* The problem: Look below for the line containing "We ran HSEsol on ordered"; from there, print each line exactly up to and including the line containing "We ran r2SCAN, Reuss's", and stop.

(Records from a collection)
*** Block opens ***

Calculated properties

Calculations on cubic NiHgF₃ (Pm3̄m) with LDA yield a D(E) averaged from about 0.2 eV below to about 0.2 eV above EF of 0.726 states/eV per atom, a spin polarisation near the Fermi level of -15.53 % and a highest spin magnetic moment among all atomic sites of 1.584 Bohr magnetons.
Calculations on SiC (Cm) (+1.6% uniaxial strain along [010]) with LDA yield a D(E) averaged from about 0.2 eV below to about 0.2 eV above EF of 0.205 states/eV per atom.
Calculations on trigonal Zn₈S₅Se₃ (P3m1) with MACE-MPA-0 (machine-learned potential) yield a bulk modulus B of 64 GPa.
With r2SCAN0, we obtain for ScInN2 (P4/mmm) (-0.5% uniaxial strain along [110]) a theoretical direct gap Eg,dir of 3.014 eV.
With PBE, we obtain for orthorhombic Ru₃Cu (Pmm2) a D(E) averaged from about 0.2 eV below to about 0.2 eV above EF of 1.242 states/eV per atom and a mean Fermi speed of 2.798 10⁵ m/s.
With r2SCAN, we obtain for monoclinic TaMo₂ReS₈ (P2/m) (remark: doubtful: it includes the strain energy of another functional's geometry) a formation energy from the elements of -0.70 eV per atom.
With WC, we obtain for tetragonal Sr₂TiMnO₆ (P4/mmm) (on the lattice of Ca2TiMnO6) (remark: doubtful) a D(E) averaged from about 0.2 eV below to about 0.2 eV above EF of 0.075 states/eV per atom and a spin polarisation near the Fermi level of 98.46 %.
With PBEsol, we obtain for tetragonal RbZn₄As₃ (P4/mmm) (-1.6% uniaxial strain along [110]) a cell parameter a of 4.116 angstrom, a c lattice constant of 10.24 angstrom, a ρ_calc of 5.473 g/cm³, an average distance from each atom to its closest neighbor of 2.636 angstrom, a shortest bond length from Zn to its first coordination sphere of 2.484 angstrom and a first-shell Zn bond distance (max.) of 3.235 angstrom. When unstrained RbZn4As3 (P4/mmm) is measured, a = 4.171, c = 10.355 Å (200 K, diffraction).
Calculations on ScTiN2 (Pmmn) with PET-MAD-S 1.6 (machine-learned potential) yield a formation energy from the elements of -2.12 eV per atom.
Calculations on B1 zinc oxide with r2SCAN yield a theoretical direct gap Eg,dir of 2.913 eV. In experiments on ZnO (wurtzite, P63mc), the band gap is 3.2 eV.
Calculations on orthorhombic Hf₂ZrTiO₈ (Cmmm) (-2.4% biaxial strain in the (010) plane) with PBEsol (remark: without LO-TO splitting) yield an ω_max(Γ) of 844 cm⁻¹.
Calculations on orthorhombic NbMo (Cmmm) (+3% biaxial strain in the (100) plane) with PBEsol (remark: without LO-TO splitting) yield an ω_max(Γ) of 226 cm⁻¹.
Calculations on monoclinic Ta₂W₃CrC₆ (Cm) with PET-OMat-S (machine-learned potential) (remark: without LO-TO splitting) yield an ω_max(Γ) of 667 cm⁻¹.
With PBEsol, we obtain for LiGa3 (Pm-3m) a lowest optical phonon frequency at Γ (imaginary shown as negative) of 95.16 cm⁻¹.
Calculations on orthorhombic In₃P₂As (Imm2) with PBEsol+D3 yield a lowest optical phonon frequency at Γ (imaginary shown as negative) of 53.46 cm⁻¹.
Calculations on wurtzite GaP (P63mc) with HSEsol yield a theoretical band gap Eg of 2.14 eV. As measured, GaP (wurtzite, P63mc) has a band gap of 2.13 eV (nanostructure, 4 K).
With EAM (force field), we obtain for A15 Zr₃Au (remark: without LO-TO splitting) an ω_max(Γ) of 264 cm⁻¹.
With PBEsol, we obtain for MnCoNi6 (P4/mmm) (+0.8% biaxial strain in the (001) plane) a cell parameter a of 3.514 angstrom, a c lattice constant of 6.941 angstrom, a ρ_calc of 9.027 g/cm³, an average distance from each atom to its closest neighbor of 2.452 angstrom, a shortest bond length from Co to its first coordination sphere of 2.441 angstrom and a first-shell Co bond distance (max.) of 2.485 angstrom.
Calculations on SnGe (P63mc) with GFN1-xTB (tight binding) yield an atomic volume of 28.3 Å3/atom.
With LDA, we obtain for 2H-WSSe (P63mc) a formation energy from the elements of -0.81 eV per atom.
With PBEsol, we obtain for tetragonal Ba₂CaTeO₆ (I4/m) (remark: doubtful) an average distance from each atom to its closest neighbor of 2.151 angstrom, a c lattice constant of 8.399 angstrom and a ⟨dNN⟩ (Te site, 6-fold coordination) of 1.939 angstrom.
With PBE, we obtain for Ge2TiO6 (I4/mmm) a theoretical band gap Eg of 0.00 eV.
Calculations on tetragonal HfAgGa₂ (P4/mmm) (-3% biaxial strain in the (001) plane) with PBE yield a D(E) averaged from about 0.2 eV below to about 0.2 eV above EF of 0.332 states/eV per atom, a mean Fermi speed of 7.030 10⁵ m/s and an average of the two in-plane principal stresses (tension taken as positive) of -5.942 GPa.
With SevenNet-0 (machine-learned potential), we obtain for rhombohedral ScIn₂AlO₆ (R3) an elastic constant C44 of 66.77 GPa, a VRH Poisson's ratio of 0.312, a longitudinal sound velocity vl (polycrystalline) of 6.734 km/s, a polycrystalline transverse sound velocity of 3.518 km/s and a ΘD (elastic) of 517.2 K.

Calculated properties

Calculations on an In atom (with a share of the trapped electrons; neighbours O at 2.16, 2.22, 2.23 and 2.34 Å; nearest metal Zn at 2.61 Å; 1.88 Å from the defect) at an O vacancy holding one H (charge -1; as H on metal; the missing O was bonded to 2 In and 1 Ga; nearest metals Zn at 1.5 Å, In at 1.9 Å, Zn at 2.1 Å, Zn at 2.6 Å and Ga at 3.0 Å) in a-InGaZnO4 model prepared by cooling at 270 K/ps with r2SCAN meta-GGA (remark: not checked against measurements; a learned potential made the glass; metals trap two of the electrons, and in HSE06 such forms are almost never as stable as charge +1; includes a lasting rearrangement of the glass; without the cell's charged background, about 0.2 eV higher per unit of positive charge; with the core hole its sign may differ) yield an initial-state In 1s core-level binding energy shift relative to the In average in the defect-free film of 0.40 eV and an initial-state In 1s core-level shift (CLS) from the same atom's binding energy in the pristine structure of 0.34 eV.

Calculations on an In atom (bonded to 7 O; to 6 O without the defect; 2.89 Å from the defect) at interstitial H (charge -1; as a hydroxyl; nearest metals Ga at 2.7 Å, Zn at 2.7 Å, In at 2.9 Å, In at 2.9 Å and In at 3.1 Å) in amorphous InGaZnO_x (In/Ga/Zn molar ratio 2/2/1) with r2SCAN meta-GGA (remark: not checked against measurements; a learned potential made the glass; metals trap two of the electrons, and in HSE06 such forms are almost never as stable as charge +1; without the cell's charged background, about 0.2 eV higher per unit of positive charge; with the core hole its sign may differ) yield an initial-state In 1s core-level binding energy shift relative to the In average in the defect-free film of 0.03 eV and an initial-state In 1s core-level shift (CLS) from the same atom's binding energy in the pristine structure of -0.09 eV.

Calculations on an In atom (bonded to 6 O; 3.94 Å from the defect) at an O vacancy holding one H (charge +1; as H on metal; the missing O was bonded to 1 In, 1 Ga and 1 Zn; nearest metals Zn at 1.8 Å, Ga at 2.0 Å, In at 2.7 Å, Zn at 3.3 Å and Zn at 3.4 Å) in amorphous InGaZnO_x (In/Ga/Zn molar ratio 5/1/6) with r2SCAN meta-GGA (remark: not checked against measurements; a learned potential made the glass; without the cell's charged background, about 0.2 eV higher per unit of positive charge; with the core hole its sign may differ) yield an initial-state In 1s core-level binding energy shift relative to the In average in the defect-free film of -0.54 eV and an initial-state In 1s core-level shift (CLS) from the same atom's binding energy in the pristine structure of -0.19 eV.

Calculations on an In atom (with a share of the trapped electrons; neighbours O at 2.06, 2.20, 2.25 and 2.38 Å; nearest metal In at 2.92 Å; 1.62 Å from the defect) at an O vacancy holding one H (charge -1; as H on metal; the missing O was bonded to 3 In and 1 Ga; nearest metals In at 1.6 Å, In at 1.7 Å, In at 2.5 Å, In at 3.3 Å and In at 3.4 Å) in amorphous InGaZnO_x (In/Ga/Zn molar ratio 4/1/1) with r2SCAN meta-GGA (remark: not checked against measurements; a learned 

When BaGe₇N₁₀ (#7) is calculated with PBEsol, the static εr is 19.2.

We ran HSEsol on ordered Mg₀.₂₅Cd₀.₂₅Zn₀.₅Te (#121) and found that its formation energy from the elements is -0.67 eV per atom.

When Ga₂Se₂S (#44) is calculated with the Wannier-Mott model (on r2SCAN's masses and permittivity), the Wannier–Mott exciton Rydberg energy Ry* is 0.0418 eV and the Wannier-Mott exciton radius is 25.8 Å.

When CaBi2Ta2O9 (Cmc21) is calculated with perturbation theory (r2SCAN), the ε∞ (AMSET input) is 5.2.

We ran r2SCAN+rVV10 on the Tl₃VSe₄(100) surface (#217) and found that its surface energy γ is 0.31 J/m^2.

When Fe₅Pd₇ (#12) is calculated with r2SCAN, at 300 K with vibrations, the r2SCAN volume at room temperature including vibrational effects is 14.16 Å^3/atom.

We ran r2SCAN on antiperovskite Ti₃AlC and found that its rigidity modulus is 109 GPa and its Young modulus is 267 GPa. When it is measured, the shear modulus is 83.4 GPa (powder) and the Young's modulus is 208.9 GPa (powder).

When β-aluminum titanate (#63) is calculated with HSE06+D3, the formation energy from the elements is -3.19 eV per atom. As measured, it has a formation enthalpy of -2607.1 kJ/mol (rhomb, 298 K).

We ran r2SCAN, Reuss's bound at 300 K on EuGaSn (#194) and found that its r2SCAN Reuss-averaged bulk modulus at room temperature is 42.2 GPa.

When Cu₂CdSiSe₄ (#7) is calculated with r2SCAN+rVV10, the lattice thermal conductivity along the most conductive direction at room temperature (BTE, r2SCAN) is 2.66 W/m-K.

We ran r2SCAN on Y₃PtAg₂ (#164) and found that its calculated density is 8.25 g/cm^3, its energy relative to the most stable decomposition products is 14 meV/atom, its E_coh is 4.63 eV per atom and its electronic density of states at the Fermi level N(EF) is 0.50 per eV per atom.

We ran r2SCAN on Mg2HgTe3 (Cc) and found that its calculated Kane energy EP of the lowest direct interband transition is 6.64 eV.

When HfSnO₄ (#65) is calculated with r2SCAN, the formation energy from the elements is -2.84 eV per atom.

We ran HSEsol on In₄GeSe₈ (#160) and found that its calculated Eg (direct) is 0.21 eV, its calculated electronic band gap Eg with SOC included is 0.06 eV, its calculated density is 5.77 g/cm^3 and its energy relative to the most stable decomposition products is 68 meV/atom.

We ran r2SCAN on ordered Mg₀.₅Zn₀.₅S (#33) and found that its electronic contribution to the dielectric constant from r2SCAN is 4.49.

We ran HSE06 on antiperovskite Ca₃SnO and found that its formation energy from the elements is -1.67 eV per atom.

When sulvanite-type copper tantalum sulfide (#215) is calculated with DD-RSH-CAM with spin-orbit coupling, the calculated band gap Eg is 3.56 eV. When it is measured, the band gap is 2.75 eV (powder, optical measurement).

When the Y₇Cu₂Te₂(001) surface (#44) is calculated with r2SCAN+rVV10, the surface energy γ is 1.04 J/m^2.

We ran r2SCAN+rVV10 on BiGaSe₃ (#11) and found that its rigidity modulus is 8 GPa and its Young modulus is 22 GPa.

We ran r2SCAN+rVV10 on ilmenite cadmium titanate and found that its κ_lat along the a axis at room temperature from the phonon Boltzmann equation in r2SCAN is 7.16 W/m-K, its phonon thermal conductivity along b at room temperature from r²SCAN Boltzmann transport calculations is 7.16 W/m-K, its lattice contribution to the c-axis thermal conductivity at room temperature from Boltzmann transport theory at the r2SCAN level is 6.11 W/m-K, its phonon MFP at 50% of cumulative κL at room temperature from the Boltzmann transport equation with r2SCAN is 62.5 nm, its isotopically pure average lattice thermal conductivity at room temperature (r2SCAN, BTE) is 6.88 W/m-K and its Γ_4ph/Γ_total of heat-carrying phonons at room temperature (r2SCAN, BTE) is 6.7 %.

When the CdVO₃(211) surface (#62) is calculated with r2SCAN+rVV10, the surface energy γ is 1.09 J/m^2.

We ran rev-vdW-DF2 on α-germanium selenide and found that its volume is 23.5 Å^3/atom. Measurements on it find a volume of 22.91 Å³/atom (diffraction).

We ran Boltzmann equation in r2SCAN+rVV10 on ordered CuIn₀.₅Al₀.₅Se₂ (#82) and found that its Wigner coherence term as a fraction of the total lattice thermal conductivity at room temperature (r2SCAN, Boltzmann transport) is 2.00 %, its lattice thermal conductivity anisotropy ratio κ_max/κ_min at room temperature (BTE, r2SCAN) is 1.01, its minimum principal component of κph(300 K) from the BTE at the r²SCAN level is 5.45 W/m-K, its average frequency-normalised phonon linewidth at room temperature (Boltzmann transport, r2SCAN) is 2.10 % and its directionally averaged lattice thermal conductivity κL at room temperature from the r2SCAN phonon BTE is 5.47 W/m-K.

We ran Boltzmann equation in r2SCAN, with S's mass set to 127.6 on ordered BeTe₀.₅S₀.₅ (#122) (temperature: 300, grain: 20, mass of: S, mass: 127.6) and found that its orientationally averaged lattice thermal conductivity κ_lat with boundary scattering in 20 nm grains and the mass of one element changed (r²SCAN-BTE, T = 300 K) is 8.39 W/m-K.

*** Block closes ***

* Answer for this exercise:
We ran HSEsol on ordered Mg₀.₂₅Cd₀.₂₅Zn₀.₅Te (#121) and found that its formation energy from the elements is -0.67 eV per atom.

When Ga₂Se₂S (#44) is calculated with the Wannier-Mott model (on r2SCAN's masses and permittivity), the Wannier–Mott exciton Rydberg energy Ry* is 0.0418 eV and the Wannier-Mott exciton radius is 25.8 Å.

When CaBi2Ta2O9 (Cmc21) is calculated with perturbation theory (r2SCAN), the ε∞ (AMSET input) is 5.2.

We ran r2SCAN+rVV10 on the Tl₃VSe₄(100) surface (#217) and found that its surface energy γ is 0.31 J/m^2.

When Fe₅Pd₇ (#12) is calculated with r2SCAN, at 300 K with vibrations, the r2SCAN volume at room temperature including vibrational effects is 14.16 Å^3/atom.

We ran r2SCAN on antiperovskite Ti₃AlC and found that its rigidity modulus is 109 GPa and its Young modulus is 267 GPa. When it is measured, the shear modulus is 83.4 GPa (powder) and the Young's modulus is 208.9 GPa (powder).

When β-aluminum titanate (#63) is calculated with HSE06+D3, the formation energy from the elements is -3.19 eV per atom. As measured, it has a formation enthalpy of -2607.1 kJ/mol (rhomb, 298 K).

We ran r2SCAN, Reuss's bound at 300 K on EuGaSn (#194) and found that its r2SCAN Reuss-averaged bulk modulus at room temperature is 42.2 GPa.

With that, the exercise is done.